Jim Bridger, king of the mountain


Photo creditr: Montana Historical Society

It was 1822, and beaver hats were still fashionable.


Jim Bridger, barely eighteen years old, didn’t hesitate about signing on when he saw a newspaper ad calling for one hundred young men to follow the Missouri River to its source. Being slightly more than six feet tall, and having worked as a blacksmith apprentice in St. Louis for nearly five years, he reckoned he met the qualification of being fit enough to work for one, two, or three years trapping beaver.


A prime silky-brown beaver skin —or plew—was selling for between five and eight dollars. Jim’s routine when he spotted a beaver dam or lodge, or noticed a log cut down, was to wade barefooted upstream to the bottom of the beaver slide and set his trap.


With grizzlies and hostile Indians all around, trapping was dangerous work. As well, these mountain men were always wet from wading in icy mountain water. After surviving his first winter in the mountains, the greenhorn Bridger earned the right to be called a regular hivernan, or Mountain Man.


It was Bible-reading Jedediah Smith who nicknamed the self-assured Bridger ‘Old Gabe’, after the angel Gabriel.

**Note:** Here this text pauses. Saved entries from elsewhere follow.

{"compound": "wurtzite gallium nitride", "space_group": "P63mc", "system": "O(N)-H(i) pair, most stable geometry for each charge state", "method": "HSE06", "remark": "not checked against measurements", "algebraically smallest eigenvalue of Pij, the elastic dipole tensor, in the 0 charge state (positive if the crystal expands) [eV]": 2.6, "middle principal value of the elastic dipole tensor Pij at q = 0 (positive = expands the crystal) [eV]": 5.0, "elastic dipole tensor, max. principal value (q = 0, > 0 for expansion) [eV]": 6.5}
{"compound": "pseudomorphic osmium on silver (111)", "system": "film thickness of 2 monolayers", "method": "r²SCAN+rVV10", "Φ [eV]": 5.07, "nearest-neighbour distance between first-layer atoms and substrate Ag atoms [angstrom]": 2.88, "atoms-in-molecules (AIM) charge per atom of the first layer [e]": 0.05, "magnitude of the topmost atomic layer's Hirshfeld magnetic moment per atom (spin only) [μB]": 0.00, "surface-layer d-band centre with respect to the Fermi level [eV]": -1.77}
{"compound": "reaction Ru(acac)3* → Ru(acac)2* + acac* on Al-terminated RuAl(100)", "system": "acac: acetylacetonate", "method": "harmonic transition-state theory on RPBE//rev-vdW-DF2", "remark": "the path may rise further; only an estimate, as no saddle converged", "base-10 logarithm of the forward reaction rate constant in s⁻¹ at 200 °C": 5.4, "base-10 logarithm of the forward reaction rate constant in s⁻¹ at 300 °C": 6.8, "base-10 logarithm of the forward reaction rate constant in s⁻¹ at 400 °C": 7.7, "log10 of the backward rate constant in site⁻¹ s⁻¹ at 300 °C and unit coverages": -27.7, "base-10 logarithm of the reactive sticking coefficient at 300 °C": -7.6}
{"compound": "H2O on the pristine bixbyite In2O3 (111) surface", "system": "molecularly adsorbed at 0.56 per nm²", "method": "RPA+rSE@PBEsol//r²SCAN+rVV10", "E_slab+ads − E_slab − E_ads,free [eV]": -0.88}
{"compound": "bare Cu(100)", "system": "ordered monolayer of the phosphonic acid C4H11O3P (R-PO(OH)2 → RPO3* + H2, R = butyl)", "method": "r²SCAN+rVV10 on rev-vdW-DF2 geometries", "remark": "not checked against measurements; a small difference, which magnifies errors", "incremental reaction energy per added molecule (3.94 → 4.51 nm⁻², negative if exothermic) [eV]": 0.5, "incremental reaction energy per added molecule (4.51 → 5.26 nm⁻², negative if exothermic) [eV]": 3.0}
{"compound": "amorphous Si3N4 with 4.3 NH2 and 4.3 NH per 100 Å² of surface", "system": "reaction N-H* + SiH3(NSi2H6) → N-SiH2(NSi2H6)* + H2, 1.16 nm² supercell, gas pressure 10 Pa", "method": "transition-state theory on r²SCAN+rVV10", "remark": "not checked against measurements; its edge-sharing tetrahedra may be unusually reactive; one patch of a glass that a learned potential made; the slab has a lower form; with estimated vibrations", "lg(A/s⁻¹), desorption of the gaseous product, T = 250 °C": 12.6, "log10 of the desorption rate constant of the gaseous product in s⁻¹ at 250 °C": 12.7}
{"compound": "a-SiO2 with OH coverage of 4.1 nm⁻²", "system": "surface Si atom (bonded to 3 O, and to N of the adsorbate; 1.7 Å below the adsorbate-free surface's top heavy atom) beside the adsorbed product of the step OH* + aniline → NHPh* + H2O, adsorbed at a surface density of 0.69 × 10¹⁴ per cm²", "method": "r²SCAN+rVV10", "remark": "one small patch, and a learned potential made the glass; the surface is metastable, as it has a lower form; the product may have lower forms", "minimum Si–O bond length [angstrom]": 1.61, "longest Si-O bond distance [angstrom]": 1.65, "distance from surface Si to the bonded N atom of the adsorbate [angstrom]": 1.71}
{"compound": "Hf(OtBu)4 adsorbed on Ru(0001), with a quarter layer of O in hcp hollows (2×2)", "system": "molecularly adsorbed at 0.57 per nm²", "method": "rev-vdW-DF2", "remark": "a bond of the surface opens", "shortest Hf-O bond length between adsorbate and surface [angstrom]": 2.20}
{"compound": "cyclo[CH2CH2CH2CHCH]* → cyclo[CH2CH2CHCHCH]* + H* on the Sc/Si-terminated ScSi(010) surface (axes c < a < b)", "method": "rev-vdW-DF2", "remark": "the program warned about an electronic state", "C-H bond length in the transition state (breaking bond) [angstrom]": 1.58, "magnitude of the imaginary vibrational wavenumber at the saddle point, slab kept rigid [cm^-1]": 910, "net Bader charge on the adsorbate in the activated complex [e]": -1.09, "ZPE difference between transition state and initial state [eV]": -0.13}
{"compound": "gas-phase dissociative electron attachment e⁻ + AlMe2(OSiH3) → AlMe2 + SiH3O⁻", "method": "B2GP-PLYP-D3(BJ)//ωB97X-D3(BJ)", "remark": "not checked against measurements", "thermodynamic threshold (T = 0 K) [eV]": 2.76}
{"compound": "Ir(111), with a quarter layer of O in fcc hollows (2×2)", "system": "N atom (bonded to N, and to Ir of the surface) of intact adsorbed N2O, coverage 0.98 per nm²", "method": "r²SCAN on r²SCAN+rVV10 geometries", "remark": "at best metastable, as a reacted form is lower", "atoms-in-molecules (AIM) charge on N in the ground state [e]": 0.18, "Bader atomic charge q(N) in the core-hole final state, hole charge counted [e]": -0.51, "adsorbate Bader electron gain in the core-hole state (overstates charge transfer)": 0.78}
{"compound": "solid Zr(C14H25N2)2(NMe2)2 (C14H25N2 has SMILES CC(=NC1CCCCC1)[N-]C1CCCCC1)", "system": "molecular crystal, space group P21/c, 4 formula units per primitive cell", "method": "rev-vdW-DF2", "average Zr-N bond distance [angstrom]": 2.232, "shortest intermolecular H···H distance [angstrom]": 2.00, "shortest C···H contact between neighbouring molecules [angstrom]": 2.81, "shortest intermolecular C···C distance [angstrom]": 3.69}
{"compound": "Ru-for-Al substitution at the Σ5 (310)[001] symmetric tilt grain boundary in NiAl of CsCl type", "system": "X_Al substitutional at the GB, distance to GB plane 1.3 Å, one X atom per 0.78 nm²", "method": "r2SCAN", "remark": "not checked against measurements", "segregation energy relative to a substitutional site in bulk NiAl (negative = favorable segregation) [eV]": -0.65}
{"compound": "Si(100)-(2×1), with one H on each dimer atom, after replacing 6.8 H per nm² by Br", "system": "1.18 nm² cell", "method": "r²SCAN+rVV10", "back bonds broken per computational cell": 0.0}
{"compound": "amorphous In-Ga-Zn oxide (In:Ga:Zn = 1:3:2)", "system": "Zn atom (bonded to 4 O and 1 H; to 4 O without the defect; 2.05 Å from the defect) at interstitial H (charge -1; as H on metal; nearest metals Ga at 1.6 Å, Zn at 2.0 Å, Ga at 2.6 Å, Ga at 2.9 Å and Ga at 3.0 Å)", "method": "LAK on r²SCAN geometries", "remark": "such values missed their lab check; a learned potential made the glass; usually not the lowest form at this charge", "electric quadrupole interaction constant C_Q(⁶⁷Zn) [MHz]": 24.6}
{"compound": "α-alumina", "system": "W(i), charge +1, spin 1/2, about Ci symmetry, nucleus: O with 4 Al at 1.87 to 2.14 Å and 1 W at 2.15 Å, 2.15 Å from the atom with the most spin, mean of 2 alike", "method": "r²SCAN on HSE06 geometries", "¹⁷O CQ [MHz]": 1.69, "spin density integrated over the atom's Voronoi cell [electrons]": 0.024}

In 1825 William Henry Ashley of the Rocky Mountain Fur Company initiated a regular rendezvous system, whereby company representatives hauled supplies to specific mountain locations in the spring, engaged in trading with trappers, and brought pelts back to Missouri River and Mississippi River communities in the fall. The rendezvous was held during summer, when beaver pelts were of poor quality and not worth as much, so trappers had free time to attend. The chosen locales were conveniently near trapping regions.


By the late 1830s, the beaver trade was dying out because silk hats had become fashionable. Thus mountain men began looking elsewhere to make a living without leaving the mountains. Bridger decided to build a small fort on Black Fork of Green River in what is now Wyoming. To serve emigrants on the Oregon Trail, the complex included a blacksmith shop and a supply of iron.


By the time he died in 1881, Bridger was known for being a top-notch mountain man, a born explorer with an accurate memory for map making, a trader, and an army scout. Although the fur-trade days are long gone, his name continues to evoke images of that romantic era.